Whenever an HBO drama premieres, there’s always buzz around it. The network has established itself as one of the places to watch good TV through its dramas of the late ’90s and early ’00s. But, no show in the past few years has been more needed by the network than “Westworld.” Given that the rest of their drama lineup will be ending in the next two years, the network is desperately looking for an alternative to “Game of Thrones” that can be their flagship for several years to come.

Based on the first two episodes, it’s unclear whether the show will be capable of doing that. It clearly has a handle on its technical elements and it has a ridiculously talented cast, but it spends the first two episodes doing quite a bit of world-building, and while that's fascinating, the show’s long-term storytelling goals are uncertain. Until we know where the show is going, it’s going to be tough to know if it can gain strength like “Thrones.”

“Westworld” is set in an extensive theme park of sorts. In the park, robot “hosts” populate the world, giving paying customers the ability to act as if they’re in the Wild West. The guests can adventure with the hosts (each one has a story of their own), as well as freely kill them in a gunfight or even have sex with them. The world and the hosts are maintained by a group of programmers and storytellers who give the hosts their qualities and aim to make them appear to be as authentic as possible.

“Westworld” earns all the style points, as the show’s visuals show how well the drama spent its $100 million budget. The splendor of the world is clear from the first scene, as the camera showcases sprawling desert vistas, shot in California and Utah. The main town where the show is set has a traditional, Western feel. The designers clearly cared about the details in the backgrounds. Though the futuristic world outside Westworld can seem generic at times, the way the drama darkens the background of all the behind the scenes locations contributes to the ominous feel of what the people who run Westworld do.

There’s also no denying how good the cast of “Westworld” is. The drama features everyone from seasoned TV actors to Academy Award winners. The robot crowd features composed performances from James Marsden (“Enchanted”) and Evan Rachel Wood (“Across the Universe”), both in their first series regular roles in over a decade. Wood especially nails the range of emotions as Delores, as she’s asked to play both robot and human. Behind the scenes at the park, the ensemble gets even deeper. Not only is there a surprisingly restrained performance from Shannon Woodward (“Raising Hope”), there’s also fascinating work from Jeffrey Wright (“The Hunger Games”) as one of the robot programmers. Anthony Hopkins (“Silence of the Lambs”) also appears in his first regular television role in decades. He appears sparingly, but when he does, his gravitas takes over the screen.
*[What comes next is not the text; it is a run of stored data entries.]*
{"compound": "a-SiO₂ with a surface OH coverage of 4.1 per nm²", "system": "dichlorobis(cyclopentadienyl)hafnium adsorbed on a full inhibitor layer of (dimethylamino)trimethylsilane (bound by SiMe3(NMe2) + H* → SiC3H9* + C2H7N; 2.8 per nm²), surface cell area 1.45 nm²", "method": "transition-state theory on rev-vdW-DF2//r2SCAN+rVV10", "remark": "not checked against measurements; one patch of a glass that a learned potential made; the slab has a lower form; with estimated vibrations", "log10 of the molecular desorption rate constant in s⁻¹ at 150 °C": 12.4}
{"compound": "bare (110) face of tungsten", "system": "tricarbonyl(trimethylenemethane)ruthenium adsorbed on a full inhibitor layer of butylphosphonic acid (bound by BuPO3H2 → PC4H10O3* + ½ H2; 5.4 per nm²), surface cell area 1.48 nm²", "method": "transition-state theory on optB88-vdW//r2SCAN+rVV10", "remark": "not checked against measurements; with estimated vibrations", "log10 of the molecular desorption rate constant in s⁻¹ at 150 °C": 11.8, "log10 of the molecular desorption rate constant in s⁻¹ at 250 °C": 12.9}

crystal	symmetry	case	theory	remark	result
monoclinic BGd$_{5}$O$_{13}$Si$_{2}$	Pm, no. 6	-	DFT-r2SCAN	the magnetic order is undecided	largest local moment 6.88 μ_B; net magnetization 0.32 T; energy advantage of parallel spin alignment over the best alternative arrangement -1 meV per magnetic atom
orthorhombic NiSi$_{3}$Th$_{2}$	Fmmm, no. 69	-	DFT-r2SCAN	-	net magnetization 0.0 μ_B/atom
orthorhombic AuK$_{2}$Sb	Cmcm, no. 63	interstitial H atom	r2SCAN+rVV10, against HSE06's band edges	-	E$_{f}$(H_i⁺, E$_{F}$ = E$_{VBM}$) 0.75 eV
hexagonal Hf$_{5}$NiSb$_{3}$	P6$_{3}$/mcm, no. 193	-	DFT-PBEsol	-	atomic volume 20 Å3/atom
Sr6Ca7	R-3m	-	DFT-r2SCAN	-	atomic volume 51 Å3/atom
RbBiS2	R-3m	-	r2SCAN+rVV10	-	shear modulus G 25 GPa; Young's modulus of elasticity 63 GPa
hexagonal NPdTi$_{2}$	P6$_{3}$/mmc, no. 194	(10$\bar{1}$1) surface	DFT-r2SCAN	-	surface formation energy 2.0 J m⁻²
monoclinic Ga$_{4}$O$_{8}$Si	C2/m, no. 12	-	DFT-HSE06	-	net magnetization 0.0 μ_B/atom
tetragonal GaGe$_{3}$Ni$_{2}$	P$\bar{4}$m2, no. 115	-	DFT-r2SCAN	-	heat of formation -0.2 eV per atom
triclinic GeO$_{3}$Sr	P$\bar{1}$, no. 2	(001) surface	DFT-r2SCAN	-	surface formation energy 0.5 J m⁻²
monoclinic C$_{3}$Cr$_{2}$Ta$_{2}$	C2/m, no. 12	(31$\bar{1}$) surface	BEEF-vdW, on RPBE's structures	-	ΔE$_{ads}$ of H* (DFT, BEEF-vdW) -0.54 eV
orthorhombic Ag$_{2}$Pd$_{6}$S	Cmmm, no. 65	-	DFT-HSE06	-	calculated VBM–CBM gap 0.0 eV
First-principles data

Task: estimate the HSE result for Ge on Zr's site in monoclinic ZrO2 in P21/c (charge +1, spin 1/2, about C1 symmetry, nucleus: Zr with 7 O at 2.02 to 2.29 Å, 2.14 Å from the atom with the most spin) (remark: the isotropic part lacks core polarization).
Answer: axial hyperfine parameter b of ⁹¹Zr (defined by A∥ = a + 2b) -0.55 MHz

Q: What does PBE0-D3(BJ)/SMD//B3LYP-D4 give for Ge–Ge bond cleavage in the SiGe cluster model Ge(SiH3)2(OH)-GeH3 by OH⁻ in aqueous solution (microsolvated by 3 extra waters, 1 mol/L etchant, associative route) (remark: this method missed its lab check; ωB97M-V's barriers for Ge and SiGe are far above those from measured etch rates)?
A: The largest free energy barrier at 25 °C measured from the reactants or any preceding minimum is 93.1 kJ/mol and the common logarithm of the transition-state theory (TST) rate per bond per second in 1 molar etchant at 25 °C is -3.5.

Q: What does r²SCAN give for C hopping between interstitial positions in dinickel silicide (Ni2Si) in Pnma (at the highest-energy transition state for diffusion along [010], C coordinated by 3 Si and 4 Ni)?
A: The Bader charge on C is -1.64 e and the carbon atomic volume V from Bader partitioning is 9.6 Å³.

Q: What does HSE06-D3(BJ)//r²SCAN+rVV10 give for the etch reaction LaF3(s) + HCl(g) → LaF2Cl(g) + HF(g) of bulk LaF3 in P-3c1 (remark: only r2SCAN+rVV10 has a lab check's verdict)?
A: The net reaction energy per atom removed is 4.34 eV.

compound  symmetry  system  theory  volume [Å³/atom]
NaCoO2  Pmmn  +1% uniaxial strain along [001]  MACE-MPA-0+D3(BJ) (machine-learned potential)  10.4
Mo$_2$WNbS$_8$  Pmm2, No. 25  -  GFN1-xTB (tight binding)  17.1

PET-MAD-S 1.6 (machine-learned potential) run on BiCa2Cl (space group R-3m, no. 166) finished: enthalpy of formation = -1.6 eV atom⁻¹
r2SCAN+D3(BJ)+SOC run on CaSr3S4 (space group Cmmm, no. 65) finished: enthalpy of formation = -2.6 eV atom⁻¹
PBEsol run on Ga3Ir4Ge (space group P4/mmm, no. 123) finished: enthalpy of formation = -0.3 eV atom⁻¹
SCAN+rVV10 run on NiO (space group R-3m, no. 166) finished: enthalpy of formation = -1.4 eV atom⁻¹ [observed: formation enthalpy = -239.7 kJ/mol (powder, 298 K, experimental value from Kubaschewski's thermochemical tables)]
PET-OMat-S (machine-learned potential) run on Zn3Pd (space group Cmcm, no. 63) finished: enthalpy of formation = -0.3 eV atom⁻¹
r²SCAN run on AlInSe2 (space group P-1, no. 2) finished: enthalpy of formation = -0.8 eV atom⁻¹
MS0 run on PdSr3Ba2 (space group Immm, no. 71) finished: enthalpy of formation = -0.2 eV atom⁻¹
AM05 run on Sn2GeSi7 (space group R3m, no. 160) (remark: doubtful: it includes the strain energy of another functional's geometry) finished: enthalpy of formation = 0.1 eV atom⁻¹
PET-OMat-S (machine-learned potential) run on RuNb5 (space group Cmmm, no. 65) finished: enthalpy of formation = -0.1 eV atom⁻¹
PET-MAD-S 1.6 (machine-learned potential) run on In5Al3 (space group Amm2, no. 38) finished: enthalpy of formation = 0.2 eV atom⁻¹
r²SCAN run on PdHfGe (space group P-6m2, no. 187) finished: enthalpy of formation = -0.7 eV atom⁻¹
rVV10 run on Nb2SnSSe5 (space group P3m1) finished: enthalpy of formation = -0.6 eV atom⁻¹
PBEsol run on AlNaNH (space group P6_3mc, no. 186) finished: enthalpy of formation = -0.7 eV atom⁻¹
r2SCAN+SOC run on Pd3Ge (space group I4/mcm, no. 140) finished: enthalpy of formation = -0.4 eV atom⁻¹
PBEsol run on GaAl4PN4 (space group P1) finished: enthalpy of formation = -1.0 eV atom⁻¹
optB86b-vdW run on ScSi2 (space group Cmcm, no. 63) (remark: doubtful: it includes the strain energy of another functional's geometry) finished: enthalpy of formation = -0.6 eV atom⁻¹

The first two episodes have to do so much work in building this world and introducing its sprawling cast of characters that it doesn’t necessarily have time to introduce the ongoing arc of the series. It introduces the idea of a software update giving the hosts the ability to have “memories,” and it hints at the impact that code is having on them. There’s also a mysterious character played by Ed Harris (“Game Change”) who runs around killing hosts to reach a hidden maze. The work they do here is intriguing, but it’s much too soon to tell whether there’s an arc that can support an entire series here.

Based on the early ratings for “Westworld,” it looks like it’ll get the time to unravel its arc and show us what it has in store. It premiered to just under two million viewers, or a little below what “Game of Thrones” earned in its first episode. Its fascinating world and brilliant cast will be enough to give it time to unfold its story, but to attain longevity, “Westworld” will need to have the story to back up its initial ideas.